Doesn't moving a load higher and a store lower increase register pressure itself?

Yes, but in a very controlled way: exactly one live range gets lengthened. I'm trying to avoid the kind of crzay problems we've seen where merging one pair of loads increases the pressure by several hundred vgprs.

foad added a comment.Feb 7 2022, 9:01 AM

I statically compiled 10,000 graphics shaders to look at the effect of this patch on register pressure.
309 shaders had their overall vgpr count reduced, by an average of 2.9 vgprs.
310 shaders had their overal vgpr count increased, by an average of 2.5 vgprs.

piotr added a comment.Feb 7 2022, 9:19 AM

So that indicates an improvement in the average vgpr count.

Btw, does the patch result in a noticeably smaller number of merges on average?

arsenm accepted this revision.Feb 7 2022, 11:13 AM
arsenm added inline comments.
llvm/lib/Target/AMDGPU/SILoadStoreOptimizer.cpp
604–605

Generally those don't exist at this point outside of copies

This revision is now accepted and ready to land.Feb 7 2022, 11:13 AM
foad added a comment.Feb 7 2022, 11:56 AM

So that indicates an improvement in the average vgpr count.

Yes.

Btw, does the patch result in a noticeably smaller number of merges on average?

No, to my surprise there was absolutely no difference in the amount of merging in any of the 10,000 shaders. I checked by diffing the instruction mix for each shader. The only differences were in VALU and SALU instructions.

llvm/lib/Target/AMDGPU/SILoadStoreOptimizer.cpp
604–605

What don't? Subregs or partial physreg overlaps or both?

arsenm added inline comments.Feb 7 2022, 11:59 AM
llvm/lib/Target/AMDGPU/SILoadStoreOptimizer.cpp
604–605

Both.

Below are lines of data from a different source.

Simulation summary

When a (100) slab of UGeTe (I4/mmm, no. 139) (6.1 Å thick) is calculated with LDA, the work function is 4.07 eV.
We ran GGA-PBEsol on a (110) slab of Mg4Sc5Ni (P4/mmm, no. 123) (9.0 Å thick) and found that its work function is 3.46 eV.
When a (11-20) slab of LaYZn2In2 (P-3m1, no. 164) (7.0 Å thick) is calculated with vdW-DF3-opt2, the work function is 3.99 eV.
We ran r2SCAN+D3(BJ) on a (110) slab of Sc5Rh4Sn (P4/mmm, no. 123) (8.9 Å thick) and found that its work function is 3.89 eV.
When a (110) slab of Hf5NbFe4 (P4/mmm, no. 123) (8.8 Å thick) is calculated with TM, the work function is 4.32 eV.
We ran HSE03 on a (10-10) film of CoPt (about 9 Å thick, with Ni for the outermost Pt) and found that its work function is 4.85 eV.
When a (001) slab of Pd8AuZn2 (C2/m, no. 12) (17.8 Å thick) is calculated with r2SCAN+SOC, the work function is 4.64 eV.
We ran HSE on a (001) slab of SrNi4P2 (P4_2/mnm, no. 136) (7.0 Å thick) and found that its work function is 3.45 eV.
When a sheet of YGaI (P-3m1) (2 layers) is calculated with LDA, the work function is 4.39 eV.
When a (100) slab of ScZr2In3 (Cmmm, no. 65) (6.6 Å thick) is calculated with HSE, the work function is 3.84 eV.
When a (10-10) slab of Zr2In (P6_3/mmc, no. 194) (8.7 Å thick) is calculated with HSE, the work function is 3.83 eV.
When a (001) slab of BaPtGa (P2_13, no. 198) (13.6 Å thick) is calculated with AM05, the work function is 2.27 eV.
When a (10-10) slab of CaTaN2 (R-3m, no. 166) (4.5 Å thick) is calculated with TASK, the work function is 2.30 eV.
When the (010) surface of Mn3Fe2Co (Cmm2) (3.9 Å film) is calculated with HSE12 (remark: doubtful), the work function is 4.41 eV.
When a (101) slab of HfTi2Al4 (I4/mmm, no. 139) (16.6 Å thick) is calculated with r2SCAN+SOC, the work function is 4.48 eV.
We ran optB86b-vdW on the (10-10) surface of BaMo3Se3 (P63/m) (7.7 Å film) and found that its work function is 2.78 eV.
When a (10-10) film of Sc3Ga (about 11 Å thick, with Mg for the outermost Sc) is calculated with r²SCAN, the work function is 3.45 eV.
When a (110) slab of Zr5RuCo4 (P4/mmm, no. 123) (9.0 Å thick) is calculated with HSE (remark: doubtful), the work function is 4.00 eV.
When a (100) slab of AuAsTe (C2/m, no. 12) (22.9 Å thick) is calculated with r²SCAN, the work function is 4.46 eV.
When a (100) slab of LaTaGe (P4/nmm, no. 129) (10.1 Å thick) is calculated with HSE, the work function is 3.26 eV.
We ran r²SCAN on a (10-11) slab of Cu2Sb3 (R-3c, no. 167) (5.6 Å thick) and found that its work function is 4.62 eV.
We ran LDA on the (010) surface of InBi (Pmmn) (16.9 Å film) and found that its work function is 4.11 eV.
When the (100) surface of Ba2As (I4/mmm) (7.4 Å film) is calculated with optB88-vdW, the work function is 2.74 eV.
When a sheet of VPtSe3Te (Pm) (2 layers) is calculated with TM (remark: doubtful), the work function is 5.16 eV.
We ran GGA-PBEsol on a (100) slab of Ti2Au3 (P4/nmm, no. 129) (8.4 Å thick) and found that its work function is 4.19 eV.
We ran GGA-PBEsol on a (010) slab of ordered Zr0.6Ti0.4N (Immm, no. 71) (4.4 Å thick) and found that its work function is 2.73 eV.
We ran HSE on a (100) slab of CaZnAl (Imm2, no. 44) (9.0 Å thick) and found that its work function is 3.68 eV.
We ran r²SCAN on the (10-10) surface of SnTe (P63/mmc) (11.2 Å film) (remark: doubtful: this method may have relaxed the cell to another structure than the given one) and found that its work function is 4.39 eV. Experimentally, SnTe (Fm-3m) has a work function of 5.1 eV (8e+20 carriers per cm³, p-type, from Al-Al2O3-SnTe junction, tunnelling).
When a (100) film of In2Te (about 9 Å thick, with Tl for the outermost In) is calculated with HSEsol, the work function is 3.70 eV.
When the (110) surface of Ni3ZnAl2 (P4/mmm) (4.1 Å film) is calculated with r²SCAN, the work function is 4.69 eV.
When a (010) slab of Ti5Ge (Cmmm, no. 65) (12.7 Å thick) is calculated with GGA-PBEsol, the work function is 4.62 eV.
We ran r²SCAN on the (110) surface of VIr3In2 (P4/mmm) (4.1 Å film) and found that its work function is 4.51 eV.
- NiGaSn (space group F-43m): PBEsol N(E) within ~0.2 eV of EF 0.349 states/eV per atom, avg. Fermi velocity vF 9.411 10⁵ m/s, GH 43.05 GPa, Hill Young's modulus EH 113.6 GPa, c11 162.1 GPa, c12 75.81 GPa
- ZnInAlSeTe3 (space group P1): r2SCAN+SOC hole effective mass (harmonic mean over directions) 0.263 m_e
- ZrSnPtS₆ (space group P3m1), strained +2.25% in shear between [112̄0] and [11̄00]: rev-vdW-DF2 computed direct band gap 1.115 eV
- MAX-phase Mo₂GaC, (0001) in-plane biaxial strain of +1%: r²SCAN V/N 13.3 A^3/atom
- VNi5 (space group C2/m): r²SCAN V/N 10.7 A^3/atom
- Ni₂CuIn (space group P4/mmm): LDA V/N 12.4 A^3/atom
- GaAl₃AsSb₃ (space group R3m), uniaxial [11̄00] strain of +3%: PET-OMat-S+D3(BJ) (machine-learned potential) V/N 27.8 A^3/atom
- AuInTe₄ (space group C2/m): HSEsol+SOC computed VBM–CBM gap 0.00 eV
- Sc₂MoGa₅ (space group I4mm): HSE06 (remark: doubtful: it includes the strain energy of another functional's geometry) formation energy -0.43 eV/atom
- BaMnGa₂Ge (space group P4/mmm), (100) in-plane biaxial strain of -1.2%: PBEsol (remark: without LO-TO splitting) highest-frequency Γ mode without LO–TO splitting 375 cm⁻¹
- Ga2S5 (space group C2/m): r2SCAN0 computed VBM–CBM gap 2.97 eV
- Cu2Si (space group Cmcm): vdW-DF-cx N(E) within ~0.2 eV of EF 0.200 states/eV per atom, total energy with respect to the P6̄2m structure -13.24 meV atom⁻¹
- Nb₃Si₂ (space group P4/mbm): HSE06 V/N 15.7 A^3/atom
- RbK5P2 (space group P3m1), +1.5% biaxial strain in the (0001) plane: LDA V/N 33.5 A^3/atom
- CaPt₃B (space group P4mm): PET-OMAD-S (machine-learned potential) formation energy -0.70 eV/atom
- NbZn₂Ga (space group P4/mmm), uniaxial [100] strain of -2.25%, laterally clamped: HSE06 N(E) within ~0.2 eV of EF 0.175 states/eV per atom, avg. Fermi velocity vF 8.819 10⁵ m/s, E(ε) − E(0) 6.040 meV atom⁻¹, σ (uniaxial, tension positive) -5.910 GPa
- CdZn₃Se₃Te (space group R3m): PET-OMAD-S (machine-learned potential) (remark: without LO-TO splitting) highest-frequency Γ mode without LO–TO splitting 230 cm⁻¹
- TiMoSi₂C₄ (space group P3m1), external pressure of 4 GPa: r2SCAN+SOC V/N 11.5 A^3/atom
- Pb₃Sn₃Se₂Te₄ (space group C2/m), (010) in-plane biaxial strain of +3%: r²SCAN (remark: without LO-TO splitting) highest-frequency Γ mode without LO–TO splitting 138 cm⁻¹
- Y₄AsP₂Te (space group Cmmm): PBEsol formation energy -1.60 eV/atom
- Zr₃S₃Se₂Te (space group Cm), (001)-plane biaxial strain: +1.5%, cell clamped out of plane: r2SCAN+D3(BJ) E(ε) − E(0) 4.947 meV atom⁻¹, average in-plane normal stress (+ tensile, − compressive) 2.017 GPa
- La₄TeSe₃S₂ (space group Pm): PET-OMat-S+D3(BJ) (machine-learned potential) V/N 31.6 A^3/atom
- CsRbPdH₂ (space group R3m): PET-OMat-S (machine-learned potential) bulk modulus K 11 GPa
- PbSi₆C₇ (space group R3m): r²SCAN lowest Γ-point phonon frequency excluding acoustic modes (imaginary reported as negative) 66.00 cm⁻¹, κl,avg (300 K) 125.8 W/(m·K), lattice thermal conductivity κ⊥ (normal to c) at 300 K 174.2 W/(m·K), c-axis lattice thermal conductivity at 300 K 29.06 W/(m·K), Tr(κL)/3 at 300 K with zero isotopic mass variance 137.2 W/(m·K)
- CaGeTe2 (space group R-3m), at 3 GPa: r²SCAN V/N 28.2 A^3/atom
- Rh₂PdZn₃ (space group P4/mmm), (100) in-plane biaxial strain of +0.5%: HSE06 V/N 13.7 A^3/atom
- SrLaFe (space group Cmcm): r²SCAN (remark: doubtful) formation energy 0.18 eV/atom
- cadmium selenide (CdSe) (space group Fm3̄m), (001) in-plane biaxial strain of -1%: HSE12 (remark: doubtful) computed VBM–CBM gap 0.74 eV; vs experiment: CdSe (phase not stated): band gap 1.7 eV (n-type electrode)
- Zr3Mo (space group Immm): LDA lowest Γ-point phonon frequency excluding acoustic modes (imaginary reported as negative) -28.87 cm⁻¹
- Sn₄PN₇ (space group R3): optB88-vdW electron band mass 0.40 m_e
- MgMnCu4Si2S8 (space group Pm): PBEsol (remark: doubtful) electron band mass 3.09 m_e
- Ca₂In₃GaTe₈ (space group Pm), (010) in-plane biaxial strain of +2.4%: PBEsol (remark: without LO-TO splitting) highest-frequency Γ mode without LO–TO splitting 205 cm⁻¹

In SSA those generally appear as plain copies to do the extract or copy from physreg

piotr added a comment.Feb 7 2022, 11:48 PM

So that indicates an improvement in the average vgpr count.

Yes.

Btw, does the patch result in a noticeably smaller number of merges on average?

No, to my surprise there was absolutely no difference in the amount of merging in any of the 10,000 shaders. I checked by diffing the instruction mix for each shader. The only differences were in VALU and SALU instructions.

Cool, that's even better - it means the improved vgpr count was not achieved at the expense of the actual merging.

foad updated this revision to Diff 409647.Feb 17 2022, 7:20 AM

Remove comments about subregs.

foad marked an inline comment as done.Feb 17 2022, 7:21 AM
foad added inline comments.
llvm/lib/Target/AMDGPU/SILoadStoreOptimizer.cpp
604–605

OK, I just removed the comments.

foad marked an inline comment as done.Feb 17 2022, 7:22 AM

Performance testing on graphics frames showed no nasty surprises (and no big improvements either).

This revision was landed with ongoing or failed builds.Feb 21 2022, 2:51 AM
This revision was automatically updated to reflect the committed changes.